Thanks for keeping it real.

Filippo said...

That was truly beautiful. Thanks for enlightening such hard and complex subject in a honorable way. I'm from Brazil, and, in the light of present circumstances, to try a more peaceful way is always better for everybody. (Not that I or the rest of Brazil necessarily agree with what our president is doing, because, although the "dialogue way" is a better way, still, everybody in here knows that he has a personal agenda). But, besides the political view of it, I felt very humble reading such numbers and remembering that many parts of the world are at war everyday(see Israel's "attack"), and our collective hearts must go to the soldiers trying to stand for something (even though the politicians sometimes use them as just numbers to be calculated in some bigger picture).
Thanks for helping us to reflect a little more about things...

Kathleen Bittner Roth said...

I am married to a German. His father was sixteen years old when he received an "invitation" from Hitler to join his army or "go to the wall" (meaning stand before a firing squad). His mother told him to do whatever he had to do to stay alive. He was sent to the Russian front where he was captured and placed in a terrible concentration camp until 1950. He was an innocent, caught up in an insane man's war. My uncle was eighteen when he lost his life fighting someone like my father-in-law. He was buried in Flanders Field in France one month before WWII ended. Thank you for mentioning there was grief and loss on all sides. Your honoring of these innocents is poignant.

Stephanie Barr said...


The willingness to defend our country should be matched with an unwillingness to use our brave youth except in the most dire need.

War is a horrible painful thing for all concerned. I long for the day when we heed MacArthur's words:

"I know war as few other men now living know it, and nothing to me is more revolting. I have long advocated its complete abolition, as its very destructiveness on both friend and foe has rendered it useless as a method of settling international disputes."
-Douglas MacArthur

Anne-Marie said...

Beautiful, Janet. I have nothing but respect for all the members of the Armed Forces of your country and mine for the sacrifices they make. May all the soldiers currently fighting abroad come home safe to their loved ones.


Jean said...

Thank you, Janet. 91 minutes of silence and reflection to honor those Americans who have died in the current wars is not too much to ask.

It doesn't begin to touch those who have served in other conflicts, for our Allies, and our enemies -- and the civilian victims as well.

I am proud to have served this country for 28 years, and I'm thankful to be retired from active duty. Each person deserves a country he or she can love and call home. I happen to believe USA is best, but I hope each citizen believes that about his or her respective country.

Tawna Fenske said...

This is beautiful and made me cry.

I'll begin my 91 minutes right now.


Christina Lee said...

WOW. Just... wow. So very lovely!

Tamara said...

Very well put.

Bree D said...

Thank you.

Terri said...

Amen . . . I am proud to be have a heartfelt patriotism that gets misty eyed when the local National Guard unit marches in the town parade. Bless them all and keep them safe until they come home.

CKHB said...

I linked to this in my blog. THANK YOU.

February Grace said...

My grandfather was a WWII vet.

About seven years ago, the family who bought my great grandparent's home was renovating the attic and they found letters from my grandfather to my grandmother, written overseas during WWII, under the floorboards.

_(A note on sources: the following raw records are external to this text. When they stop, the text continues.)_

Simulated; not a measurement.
{"formula": "SrAgGa2", "space_group": "Cmcm", "property": "plasma frequency and Fermi velocity", "method": {"name": "r²SCAN", "program": "The DFT code and BoltzTraP2 26.3.1", "known_error": "In our tests on 28 metals, its plasma frequencies missed the measured ones by 13% in the median and were mostly too high, most of all in the magnets Fe and FeSn, at 1.7 and 2.6 times the measured."}, "notes": ["BoltzTraP2 interpolated the bands from 548 irreducible k-points. The sums over the Fermi surface are at 300 K, without spin–orbit coupling. The plasma frequency is Drude's, unscreened. All electrons are taken to have one mean free path λ, which isn't calculated. Correlations that make electrons heavier are left out."], "structure": {"cell": {"a": 4.743, "b": 10.693, "c": 6.933}, "sites": [["Sr", "4c", 0, 0.1001, 0.25], ["Ag", "4c", 0, 0.8022, 0.25], ["Ga", "8f", 0, 0.3833, 0.0648]], "relaxed_in": "r²SCAN", "starting_structure": "a calculated one from the Alexandria database"}, "values": {"plasma_frequency_eV": 4.18, "rms_fermi_velocity_1e5_m_per_s": 6.5, "resistivity_times_mean_free_path_1e-16_ohm_m2": 19.3, "lowest_plasma_frequency_eV": 3.92, "highest_plasma_frequency_eV": 4.62, "resistivity_times_mean_free_path_along_best_axis_1e-16_ohm_m2": 16.1, "resistivity_times_mean_free_path_along_worst_axis_1e-16_ohm_m2": 22.0}, "ground_state": {"method": "r²SCAN", "program": "dft", "energy_above_hull_meV_per_atom": 72, "magnetic_order": "none"}, "notes_on_the_results": {"notes": ["The plasma frequency is 4.62 eV along b, 3.97 along a and 3.92 along c, with a root mean square of 4.18. On their own k-mesh, these sums have 0.35 states per eV and atom at the Fermi level.", "The resistivity times λ is 16.1 × 10⁻¹⁶ Ω m² along b, 21.1 along a and 22.0 along c, with a harmonic mean of 19.3."]}, "run_times": {"this_property": ["r²SCAN single point with band energies (8 atoms, 240 k-points, bands at 90 k-points): 28 s on 4 vCPUs (AMD EPYC).", "r²SCAN single point with band energies, 4 runs (8 atoms, 240 k-points): from 12 s (bands at 228 k-points) to 23 s (bands at 320 k-points) on 16 vCPUs (AMD EPYC), summing to 64 s.", "BoltzTraP2, band interpolation and Boltzmann transport, 3 runs (8 atoms): from 7 s (5 bands, 90 irreducible k-points) to 12 s (6 bands, 228 irreducible k-points) on 4 vCPUs (AMD EPYC), summing to 30 s.", "Together these used 21 vCPU-minutes."]}}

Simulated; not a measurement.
{"formula": "Ca2YRhO6", "space_group": "P2_1/c", "property": "magnetic ground state among collinear orders", "method": {"name": "r²SCAN", "program": "dft", "known_error": "On oxides and halides that come out as metals without a U in our tests, it told rightly whether a magnet has a net moment or is an antiferromagnet in 25 of 44, and gave moments to 32 of 38 that have no magnetic order. Its competing phases and elements may have used any of our builds. Put on one zero, their energies agreed within 0.13 meV per atom in nine of ten, but about one magnetic run in fifty ended in another state."}, "notes": ["The moments are spins alone, and a site's is that within a sphere whose radius is about 0.4 of its atom's shortest bond. That holds only a third to three quarters of a 4d or 5d ion's spin.", "A label such as O1 counts that element's sites, in the structure's order.", "Without a U, r²SCAN can turn an insulating oxide or halide with moments into a metal.", "r²SCAN can give a metal moments that are too large, or that the real one lacks, and can choose the wrong order."], "caution": "Some of these results are doubtful; see the notes after them.", "values": {"magnetic_order": "ferromagnetic", "kind_of_order_is_decided_in_this_method": true, "net_moment_μB_per_formula_unit": 2.0, "magnetisation_T": 0.18, "site_moments_μB": {"Rh": 0.94, "O1": 0.12, "O2": 0.13, "O3": 0.13}, "spin_polarisation_at_fermi_level_percent": -100, "whole_band_gap_of_the_insulating_spin_eV": 2.8, "list_of_orders": [{"order": "parallel spins", "energy_meV_per_magnetic_atom": 0}, {"order": "spins opposed in half of the Rh–Rh pairs at 5.54 Å and none at 5.61 Å", "energy_meV_per_magnetic_atom": 18.0}, {"order": "spins opposed in none of the Rh–Rh pairs at 5.54 Å and half at 5.61 Å", "energy_meV_per_magnetic_atom": 31}, {"order": "spins opposed in all of the Rh–Rh pairs at 5.54 Å and none at 5.61 Å", "energy_meV_per_magnetic_atom": 36}]}, "structure": {"cell": {"a": 5.536, "b": 5.76, "c": 9.624, "beta": 124.31}, "sites": [["Ca", "4e", 0.2676, 0.0584, 0.7495], ["Y", "2a", 0, 0, 0], ["Rh", "2d", 0.5, 0, 0.5], ["O", "4e", 0.1588, 0.0421, 0.2684], ["O", "4e", 0.27, 0.687, 0.0546], ["O", "4e", 0.3821, 0.2175, 0.062]], "relaxed_in": "r²SCAN", "starting_structure": "a calculated one from the Alexandria database"}, "ground_state": {"method": "r²SCAN", "program": "dft", "energy_above_hull_meV_per_atom": 52}, "notes_on_the_results": {"notes": ["By their coarse meshes of k-points, the list's energies can be several meV off.", "The polarisation is averaged over about 0.1 eV, and is negative since it favours the minority spin.", "This is the lowest state found from ten collinear starts. The list's distances and energies, per Rh, are from rougher runs with fewer k-points, on the structure relaxed from parallel spins. With the two compared states relaxed and with the full k-points, the best other state of short period (spins opposed in all of the pairs at 5.54 Å and none at 5.61 Å) lies 28 meV per Rh higher. An order that turns over less often, as with two layers up and two down, or unevenly, as with one spin in four, lies closer to parallel spins, at +17.6 meV per Rh with the full k-points, but isn't counted as the best other state. At least one more order whose period is longer than the shortest in its direction lies closer too, and isn't counted either. The list leaves out further states, from +43 up.", "It is a half-metal, with its gap in the majority spin.", "The ground state leaves out spin–orbit coupling, which is strong on Rh, and can change or remove the moments, and with them the order and any gap."]}}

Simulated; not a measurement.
{"formula": "Mn3P2", "space_group": "P-4m2", "property": "band gap", "method": {"name": "HSE06, without phonons or spin–orbit coupling", "program": "dft", "known_error": "In our tests HSE06 closed several narrow gaps, of up to 0.3 eV, and an optical one of 0.75 eV. A zero can also be false where the real crystal has a lower symmetry."}, "notes": ["The run keeps the crystal's symmetry, so it could miss a gap that needs orbitals or charges to order.", "The remaining notes are on the crystal's structure and ground state.", "r²SCAN can give a metal moments that are too large, or that the real one lacks, and can choose the wrong order.", "r²SCAN's large moments on Mn made several metals' volumes over 5% too large in our tests."], "structure": {"cell": {"a": 3.477, "c": 6.208}, "sites": [["Mn", "1a", 0, 0, 0], ["Mn", "2g", 0, 0.5, 0.3489], ["P", "2g", 0, 0.5, 0.7358]], "relaxed_in": "r²SCAN", "starting_structure": "a calculated one from the Alexandria database"}, "values": {"band_gap_eV": 0.0}, "ground_state": {"method": "r²SCAN", "program": "dft", "energy_above_hull_meV_per_atom": 0, "band_gap_eV": 0.0, "magnetic_order": "antiferromagnetic"}, "run_times": {"this_property": ["HSE06 single point with band energies (10 atoms, 128 k-points, bands at 6 k-points, spin-polarised): 99 s on 16 vCPUs (Intel Xeon).", "HSE06 single point (10 atoms, 128 k-points, spin-polarised): 37 s on 16 vCPUs (Intel Xeon).", "Together these used 36 vCPU-minutes."]}}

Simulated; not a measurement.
{"formula": "AgI", "space_group": "F-43m", "property": "the electronic permittivity and Born charges in a chosen functional, on the same structure", "method": {"name": "the electrons' response, starting from the crystal as relaxed in r²SCAN+rVV10", "program": "our DFT code", "settings": {"functional": "hse06"}, "run_in": "HSE06", "as_run": ["Our DFT code calculated the response to a field by perturbation theory in HSE06, on the structure from r²SCAN+rVV10."], "by_quantity": ["birefringence: HSE06, on the structure from r²SCAN+rVV10, of the electrons alone, at long wavelengths; in size", "electronic permittivity: HSE06, on the structure from r²SCAN+rVV10", "refractive index: HSE06, on the structure from r²SCAN+rVV10, of the electrons alone, at long wavelengths"], "in_general": "Perturbation theory in the chosen functional, with no U, gives the electrons' response to a uniform field, with local fields and exchange and correlation. The structure and magnetic order stay the ground state's, so a difference between functionals is the electrons' alone. Against about 20 crystals' measurements, the mean permittivity in PBEsol was typically 10% high, in r²SCAN 4% high and in HSE06 2% off, more at narrow gaps. Our DFT code, or in a repeat VASP, gives the permittivity and the Born charges, and our own scripts impose the crystal's symmetry and the charges' sum rule, and take square roots for the indices."}, "notes": ["Our DFT code calculated the response to a field by perturbation theory in HSE06, on the structure from r²SCAN+rVV10."], "structure": {"cell": {"a": 6.518}, "sites": [["Ag", "4a", 0, 0, 0], ["I", "4c", 0.25, 0.25, 0.25]], "relaxed_in": "r²SCAN+rVV10", "starting_structure": "a measured one from the Crystallography Open Database"}, "values": {"electronic_permittivity_in_HSE06": 4.41, "refractive_index_in_HSE06": 2.1, "birefringence_in_HSE06": 0}, "notes_on_the_results": {"notes": ["Electronic permittivity ε∞, with the ions held: 4.41. Well below the gap and above the vibrations, the mean gives a refractive index of 2.100.", "Born charges in e, as means over directions: Ag +1.20, I −1.20."]}, "run_times": {"this_calculation": ["Our DFT code, HSE06 single point (2 atoms, 4×4×4 k-mesh): 3 s on 16 vCPUs (AMD EPYC).", "Our DFT code, HSE06 DFPT permittivity and Born charges with their ground state (2 atoms, 4×4×4 k-mesh, 4×4×4 k-mesh for the field's response in a reduced basis, 3×3×3 k-mesh for the exact exchange in that response): 39 s on 16 vCPUs (AMD EPYC).", "Together these used 11 vCPU-minutes."]}}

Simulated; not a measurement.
{"formula": "MgFe3P2", "space_group": "C2/m", "property": "plasma frequency and Fermi velocity", "method": {"name": "r²SCAN", "program": "The DFT code and BoltzTraP2 26.3.1", "known_error": "In our tests on 28 metals, its plasma frequencies missed the measured ones by 13% in the median and were mostly too high, most of all in the magnets Fe and FeSn, at 1.7 and 2.6 times the measured."}, "notes": ["BoltzTraP2 interpolated the bands from 706 irreducible k-points. The sums over the Fermi surface are at 300 K, without spin–orbit coupling. The plasma frequency is Drude's, unscreened. All electrons are taken to have one mean free path λ, which isn't calculated. Correlations that make electrons heavier are left out.", "These are the figures of the magnetic order that is given, and can change much with that order.", "The remaining notes are on the crystal's structure and ground state.", "r²SCAN puts the magnetic metals Cr, Fe and Co too low in energy beside many of their compounds, so one that has been made can seem unstable, most of all where that element is among its competing phases.", "In square sheets of Fe in tetrahedra, r²SCAN gives moments that are too large, and often a gap. Real crystals with such sheets are mostly metals, with smaller moments or, as in FeSe and LiFeAs, no magnetic order.", "r²SCAN can give a metal moments that are too large, or that the real one lacks, and can choose the wrong order."], "caution": "The crystal's structure or ground state is in some doubt; see the notes after the results.", "values": {"plasma_frequency_eV": 1.97, "rms_fermi_velocity_1e5_m_per_s": 2.32, "resistivity_times_mean_free_path_1e-16_ohm_m2": 32.6, "lowest_plasma_frequency_eV": 1.27, "highest_plasma_frequency_eV": 2.39, "resistivity_times_mean_free_path_along_best_axis_1e-16_ohm_m2": 22.2, "resistivity_times_mean_free_path_along_worst_axis_1e-16_ohm_m2": 69.3, "spin_polarisation_of_current_percent": -15}, "structure": {"cell": {"a": 14.656, "b": 3.665, "c": 8.957, "beta": 104.17}, "sites": [["Mg", "2a", 0, 0, 0], ["Mg", "4i", 0.161, 0, 0.7015], ["Fe", "2d", 0, 0.5, 0.5], ["Fe", "4i", 0.0387, 0, 0.3524], ["Fe", "4i", 0.213, 0, 0.3947], ["Fe", "4i", 0.3177, 0, 0.0228], ["Fe", "4i", 0.3806, 0, 0.7944], ["P", "4i", 0.1995, 0, 0.1473], ["P", "4i", 0.353, 0, 0.5358], ["P", "4i", 0.459, 0, 0.2086]], "relaxed_in": "r²SCAN", "starting_structure": "a calculated one from the Alexandria database"}, "ground_state": {"method": "r²SCAN", "program": "dft", "energy_above_hull_meV_per_atom": 83, "magnetic_order": "ferrimagnetic"}, "notes_on_the_results": {"notes": ["The plasma frequency is 2.39 eV along b, 2.08 at 7° from the normal to the bc plane and 1.27 at 7° from c, with a root mean square of 1.97.", "The resistivity times λ is 22.2 × 10⁻¹⁶ Ω m² along b, 30.6 at 5° from a and 69.3 at 5° from the normal to the ab plane, with a harmonic mean of 32.6.", "The mean plasma frequency is 1.28 eV for the majority spin and 1.50 eV for the minority spin, which add in squares. In these sums the two spins have 0.16 and 0.19 states per eV and atom, with root-mean-square velocities of 2.24 and 2.39 × 10⁵ m/s. With one relaxation time, the current's spin polarisation is 15%, in favour of the minority spin.", "The remaining notes are on the crystal's structure and ground state.", "Against the structure on which the magnetic orders were first compared, the lowest one's relaxation strains the crystal by up to 1.6% and shifts atoms by up to 0.12 Å."]}, "run_times": {"this_property": ["r²SCAN single point with band energies, 6 runs (18 atoms, 432 k-points, spin-polarised): from 93 s (bands at 353 k-points) to 2.1 min (bands at 262 k-points) on 16 vCPUs (Intel Xeon), summing to 11 min.", "BoltzTraP2, band interpolation and Boltzmann transport, 3 runs (18 atoms): from 5 s (16 bands, 112 irreducible k-points) to 7 s (17 bands, 706 irreducible k-points) on 4 vCPUs (AMD EPYC), summing to 17 s.", "Together these used 3.0 vCPU-hours."]}}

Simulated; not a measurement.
{"formula": "Hf2Pt2GaSb", "space_group": "I-42d", "property": "spin–orbit splittings at the band edges", "method": {"name": "r²SCAN with spin–orbit coupling", "program": "dft", "known_error": "In our tests on 11 semiconductors with no atom heavier than tellurium, r²SCAN's split-off energies were typically 5% under the measured ones (in Carrier and Wei, arXiv:cond-mat/0403409), while its gaps are usually too narrow, and its spin splittings have had only one test against measurement (Sakano et al., arXiv:1205.3005)."}, "notes": ["The bands, and so the gap, were made self-consistent with spin–orbit coupling, with no atom moved.", "Coordinates of k are in the reciprocal axes of the conventional cell.", "The remaining notes are on the crystal's structure and ground state.", "In an intermetallic compound, boride, carbide or silicide of a transition metal, the gap in r²SCAN can be too wide as well as too narrow.", "With spin–orbit coupling a gap in r²SCAN is usually too narrow, so it needn't be nearer the real one than the gap without."], "structure": {"cell": {"a": 6.26, "c": 12.493}, "sites": [["Hf", "8c", 0, 0, 0.2443], ["Pt", "8d", 0.245, 0.25, 0.125], ["Ga", "4a", 0, 0, 0], ["Sb", "4b", 0, 0, 0.5]], "relaxed_in": "r²SCAN", "starting_structure": "a calculated one from the Open Quantum Materials Database"}, "values": {"r²SCAN_gap_without_the_coupling_eV": 1.11, "r²SCAN_gap_with_the_coupling_eV": 0.99, "valence_top_at": "near k = (0.03, 0.03, 0.04)", "conduction_bottom_at": "near k = (0.01, 0.01, 0)", "valence_spin_splitting_meV": 25, "conduction_spin_splitting_meV": 8, "conduction_spin_splitting_coefficient_α_eV_Å": 0.2}, "ground_state": {"method": "r²SCAN", "program": "dft", "energy_above_hull_meV_per_atom": 0, "magnetic_order": "none"}, "notes_on_the_results": {"notes": ["Without the coupling, the valence edge at Γ has three levels within 5.5 meV. With it, the second pair of levels there lies 1.2 meV lower than the first, and the third 491 meV lower. The closest fit to one threefold level has a split-off energy of 490 meV. That doesn't count as a value, since without the coupling another level lies 644 meV lower, and the coupling here may be strong enough to mingle the two.", "Without the coupling, the conduction edge isn't a threefold level that lies clear of the other bands, so it gets no split-off energy.", "Spins at the valence edge: the band's two branches lie 25 meV apart. The edge lies 0.054 Å⁻¹ from Γ, where time reversal makes them meet, and 5.5 meV higher than the band there. At Γ the level is fourfold, or nearly, so no one linear coefficient describes it. In the directions that were tried, a step of 0.004 Å⁻¹ parts the two levels nearest the gap as an α of up to 0.15 eV Å would, which doesn't count.", "Spins at the conduction edge: the band's two branches lie 8.0 meV apart. The edge lies 0.020 Å⁻¹ from Γ, where time reversal makes them meet, and 1.9 meV lower than the band there. Near Γ they part by 2αk, with a linear coefficient α of 0.20 eV Å across [0 0 1] and next to nothing along it. The spins turn the opposite way to k as k goes round the point, in Dresselhaus's pattern. Their component along any one axis makes up at most 50% of their squared length, with each direction of k weighted by its splitting squared. Rashba's pattern makes up 0% of the spins' squared length, with the same weights."]}, "run_times": {"this_property": ["r²SCAN+SOC single point with band energies (12 atoms, 36 k-points, with a search for the band edges over many further k-points): 64 s on 16 vCPUs (AMD EPYC)."]}}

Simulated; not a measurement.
{"formula": "Ba5Y2Al2ZrO13", "space_group": "P6_3/mmc", "property": "band gap", "method": {"name": "HSE06, without phonons or spin–orbit coupling, but for the values that name the coupling", "program": "dft", "known_error": "In our tests on 150 semiconductors to which it gave 1 to 4 eV, HSE06 missed the measured gap by 0.3 eV on average, and was up to about 1 eV too narrow in ionic ones."}, "values": {"band_gap_eV": 3.94, "gap_type": "direct", "valence_top_at": "Γ", "conduction_bottom_at": "Γ", "least_direct_gap_eV": 3.94, "band_gap_with_spin_orbit_eV": 3.94}, "structure": {"cell": {"a": 5.976, "c": 25.048}, "sites": [["Ba", "2c", "1/3", "2/3", 0.25], ["Ba", "4e", 0, 0, 0.137], ["Ba", "4f", "1/3", "2/3", 0.5412], ["Y", "4f", "1/3", "2/3", 0.104], ["Al", "4f", "1/3", "2/3", 0.6812], ["Zr", "2a", 0, 0, 0], ["O", "2d", "1/3", "2/3", 0.75], ["O", "12k", 0.1621, 0.3242, 0.05], ["O", "12k", 0.4943, 0.9886, 0.6585]], "relaxed_in": "r²SCAN", "starting_structure": "a calculated one from the Materials Project"}, "ground_state": {"method": "r²SCAN", "program": "dft", "energy_above_hull_meV_per_atom": 15, "band_gap_eV": 2.98, "magnetic_order": "none"}, "notes_on_the_results": {"notes": ["Spin–orbit coupling doesn't change the gap in r²SCAN on this structure, and so is taken not to change HSE06's."]}, "run_times": {"this_property": ["HSE06 single point with band energies (46 atoms, 16 k-points, bands at 5 k-points): 44 s on 32 vCPUs (AMD EPYC).", "r²SCAN+SOC single point with band energies (46 atoms, 16 k-points, with a search for the band edges over many further k-points): 35 s on 16 vCPUs (AMD EPYC).", "Together these used 33 vCPU-minutes.", "Of these, the runs added for a study of the band edges with spin–orbit coupling (methods run: r²SCAN+SOC) used 9.3 vCPU-minutes.", "A calculation may also rest on runs that weren't added for it."]}}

They tracked down my grandmother and returned them- and she treasured them in what would turn out to be the last year of her life. The effect of these letters on me has been profound.

Holding the crumbling pages in my hands, reading how never complained, reassured her that he loved her faithfully only longed to come home, (he was gone almost four years) made it all so real to me just how much is sacrificed by soldiers and their families for our freedom.

A beautiful post. Thank you for it and thank you to our service men and women.

Bernita said...

Two of mine wear the uniform of their country. Between them they have been deployed seven times outre-mer...
I don't think I have to say anything more.